Weigel

Michigan Republican: Splitting Up Electoral College Votes Would Prevent Detroit Voters From “Distorting” Results

In the last few weeks, a small number of Republican legislators – all in states that voted for Barack Obama – have talked about splitting up their electoral votes. When I wrote about this, I got a few comments along the lines of “hey, is this a trend, or are you scaremongering?”

No. It’s a trend. Reid Wilson reports that Wisconsin, along with Michigan and Pennsylvania, is home to Republicans who might press their gerrymandered legislative advantage to assign electoral votes by gerrymandered congressional districts.

“If you did the calculation, you’d see a massive shift of electoral votes in states that are blue and fully [in] red control,” said one senior Republican taking an active role in pushing the proposal. “There’s no kind of autopsy and outreach that can grab us those electoral votes that quickly.”

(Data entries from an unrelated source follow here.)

Al2(HPO3)3·4H2O in P21
functional: r2SCAN meta-GGA
avg. Bader charge (Al): 2.63 e
avg. Bader charge (H): 0.31 e
avg. Bader charge (P): 3.71 e
avg. Bader charge (O): -1.52 e

PaIO6 in R-3
functional: r2SCAN meta-GGA
avg. Bader charge (Pa): 3.13 e
avg. Bader charge (I): 3.79 e
avg. Bader charge (O): -1.15 e

MgCrZn4 in F-43m
functional: r2SCAN meta-GGA
avg. Bader charge (Mg): 1.60 e
avg. Bader charge (Cr): 0.36 e
avg. Bader charge (Zn): -0.49 e

C4H16Fe3N4Se4 in C2/c
functional: r²SCAN+rVV10
avg. Bader charge (N): -1.16 e
avg. Bader charge (H): 0.22 e
avg. Bader charge (Fe): 1.08 e
avg. Bader charge (C): 0.33 e
avg. Bader charge (Se): -0.84 e

Y2CuAu4Al3 in P-4m2
functional: r2SCAN meta-GGA
avg. Bader charge (Y): 1.80 e
avg. Bader charge (Cu): -0.03 e
avg. Bader charge (Au): -2.16 e
avg. Bader charge (Al): 1.69 e

HfRhCu2 in I4/mmm
functional: r2SCAN meta-GGA
avg. Bader charge (Hf): 1.67 e
avg. Bader charge (Rh): -1.06 e
avg. Bader charge (Cu): -0.31 e

Mg8Cu in I4/mmm
functional: r2SCAN meta-GGA
avg. Bader charge (Mg): 0.37 e
avg. Bader charge (Cu): -2.86 e

Y3MnPt12 in P4/mmm
functional: r2SCAN meta-GGA
avg. Bader charge (Y): 1.80 e
avg. Bader charge (Mn): 1.12 e
avg. Bader charge (Pt): -0.54 e

Ta3V in Cmcm
functional: r2SCAN meta-GGA
avg. Bader charge (Ta): -0.13 e
avg. Bader charge (V): 0.38 e

NaBa5Pd2 in Immm
functional: r2SCAN meta-GGA
avg. Bader charge (Na): -0.28 e
avg. Bader charge (Ba): 0.78 e
avg. Bader charge (Pd): -1.82 e

C30H18O6 in P-1
functional: r²SCAN+rVV10
avg. Bader charge (C): 0.17 e
avg. Bader charge (H): 0.10 e
avg. Bader charge (O): -1.15 e

Y4MgFe in C2/m
functional: r2SCAN meta-GGA
avg. Bader charge (Y): 0.83 e
avg. Bader charge (Mg): -1.17 e
avg. Bader charge (Fe): -2.13 e

ZnAl5 in P4/mmm
functional: r2SCAN meta-GGA
avg. Bader charge (Zn): -0.52 e
avg. Bader charge (Al): 0.10 e

NiRu2Pt2 in I4/mmm
functional: r2SCAN meta-GGA
avg. Bader charge (Ni): 0.42 e
avg. Bader charge (Ru): 0.20 e
avg. Bader charge (Pt): -0.41 e

CaSnSe2 in P4/mmm
functional: r²SCAN+rVV10
avg. Bader charge (Ca): 1.51 e
avg. Bader charge (Sn): 0.90 e
avg. Bader charge (Se): -1.20 e

SrSO4 in Cmcm
functional: r2SCAN meta-GGA
avg. Bader charge (Sr): 1.72 e
avg. Bader charge (S): 4.09 e
avg. Bader charge (O): -1.45 e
{"compound": "K3Sb2Cl9", "space_group": "P321", "method": "PBE0@PBE", "calculated Eg^dir [eV]": 4.038}
{"compound": "rock salt SrTe", "system": "(111)-plane biaxial strain: -1.2%", "method": "CHGNet 0.3.0 (machine-learned potential)", "atomic volume [Å³ per atom]": 37.3}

DFT results

Task: estimate the PBE+D3(BJ) result for an isolated sheet of ordered HfTe1.5S1.5 (Pm) (layer count 1).
Answer: nearest-neighbor distance averaged over all atoms 2.562 angstrom, separation of the outermost nuclei along the surface normal 6.500 angstrom, cell parameter a 3.677 angstrom and unit-cell parameter b 5.863 angstrom

Task: estimate the PBE result for the (100) face of ordered Hf0.5Zr0.5Se2 (I-4m2) (7.9 Å thick layer).
Answer: electron affinity χ 4.98 eV

Q: What does r²SCAN give for the (010) face of Ba3Al2Si2 (Immm) (7.7 Å thick layer) (remark: doubtful: it includes the strain energy of another functional's geometry)?
A: The surface energy γ is 0.83 J/m².

Task: estimate the PBE+D3 result for a sheet of AuCuO4F2 (C2) (1 layer).
Answer: electron affinity χ 5.53 eV

Task: estimate the PBEsol result for S_N in TiMoN2 (P-6m2) (site fraction 1/18).
Answer: cell parameter a 2.899 angstrom, c-axis length 5.393 angstrom, average bond length at the dopant site (6 nearest neighbors) 2.294 angstrom and relative change in volume per atom 2.972 %

Q: What does rev-vdW-DF2 give for an isolated sheet of CoSBr (Pmmn) (layer count 1)?
A: The nearest-neighbor distance averaged over all atoms is 2.286 angstrom, the separation of the outermost nuclei along the surface normal is 5.426 angstrom, the cell parameter a is 3.376 angstrom and the unit-cell parameter b is 4.383 angstrom.

Q: What does HSE03 give for the (110) face of cubic BSb (5.5 Å thick layer)?
A: The E_vac − E_F is 5.24 eV.

Q: What does LDA give for Si2CGe (Pmn21)?
A: The average DOS within approximately ±0.4 eV of the Fermi level is 0.160 states/eV per atom.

First-principles data

zinc-blende InP, (110) facet, 10.4 Å thick layer by Vashishta (force field) -> surface energy 0.60 J/m2; vs lab value: surface energy = 0.86 J/m² (single crystal, (110) face, indentation bend fracture)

Calculated properties

ZnCrTeO6 (space group P-31c, no. 163) was studied in r2SCAN, where its other spins edge below the valence band top equals 0.88 eV and its other spins edge above the conduction band bottom equals 1.27 eV.
Zr4Au3In (space group P4/mmm, no. 123) was studied in r2SCAN, where its states at Fermi level with spin-orbit coupling equals 0.74 per eV per atom.
LiAc4AuO8 (space group Cmmm, no. 65) was studied in r2SCAN, where its field gradient Vzz (Li) equals 0.32 ×10²¹ V/m², its field gradient's asymmetry (Li) equals 0.01, its quadrupole coupling size (Li) equals 0.314 MHz and its highest NQR line (Li) equals 0.157 MHz.
NaMgFeF6 (space group P321, no. 150) was studied in HSE06, where its sizes of the largest moments within atomic spheres (Fe) equals 4.14 μB.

Calculated properties

1. HfPtS3Se, P substituting for Se in a sheet, 25% P: r²SCAN+D3(BJ) total magnetic moment per cell 1 μ_B, maximum site-projected spin moment 0.408 μ_B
DFT results

Calculations on triclinic CsVSSe2 in P-1, triclinic with DFT (r2SCAN) yield a magnetic moment per atom of 0.2 Bohr magnetons per atom.
Calculations on monoclinic Fe2CoPd in C2/m, monoclinic with DFT-LDA yield a magnetic moment per atom of 1.8 Bohr magnetons per atom.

Q: What does HSEsol give for Sn9Si7 (P3m1) (at 6 GPa)?
A: The near-Fermi-level density of states (DOS, window half-width ≈ 0.4 eV) is 0.108 states/eV per atom.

The proposals, the senior GOP official said, are likely to come up in each state’s legislative session in 2013. Bills have been drafted, and legislators are talking to party bosses to craft strategy. Saul Anuzis, the former chairman of the Michigan Republican Party, has briefed Republican National Committee Chairman Reince Priebus and Chief of Staff Jeff Larson on his state’s proposal. The proposal “is not being met with the ‘We can’t do that’ answer. It’s being met with ‘I’ve already got a bill started,’ ” the official said.

I called Anuzis this afternoon to follow up on the story. As a lobbyist for the National Popular Vote campaign, he personally favors a plan that would scrap the electoral college. If enough states passed NPV bills, we’d move to a full-on popular vote system.

But that, he says, is not the bill moving in the Republican-run House. Peter Lund, the committee chairman who would move on electoral college reform, favors a plan that would assign electoral votes by the winners of districts, then assign the remaining two votes to the state’s popular vote winner. In 2012, this would have given Mitt Romney nine of Michigan’s 16 electors, even though Romney lost the state by 450,000 votes.

“People do not like the current system of winner take all,” said Anuzis. “What [reformers] are trying to do is make sure the votes are representative. Right now, you get 100 percent of electors whether you get 50.1 percent of the vote or 90 percent of the vote. I think the congressional district plan would be more representative. If you go back to what the founding fathers intended, it was what was in the best interest in the state. And there’s a growing belief that making sure every vote counts matters.”

This sounded good, but misleading. The 2011 gerrymander packed most Michigan Democrats into a few districts in the southeastern part of the state, around Detroit. (Democrats remained fairly competitive in the rural district that covers the upper peninsula.) Wouldn’t this reform reduce the impact of voters who happened to live in urban areas?

“Congressional districts are divided equally based on population,” said Anuzis. “This is the question: Is the one man one vote principle more important than the overall state vote? If you move away from that, and into something proportional, then the city of Detroit’s votes don’t distort the rest of the state. Each area is represented.”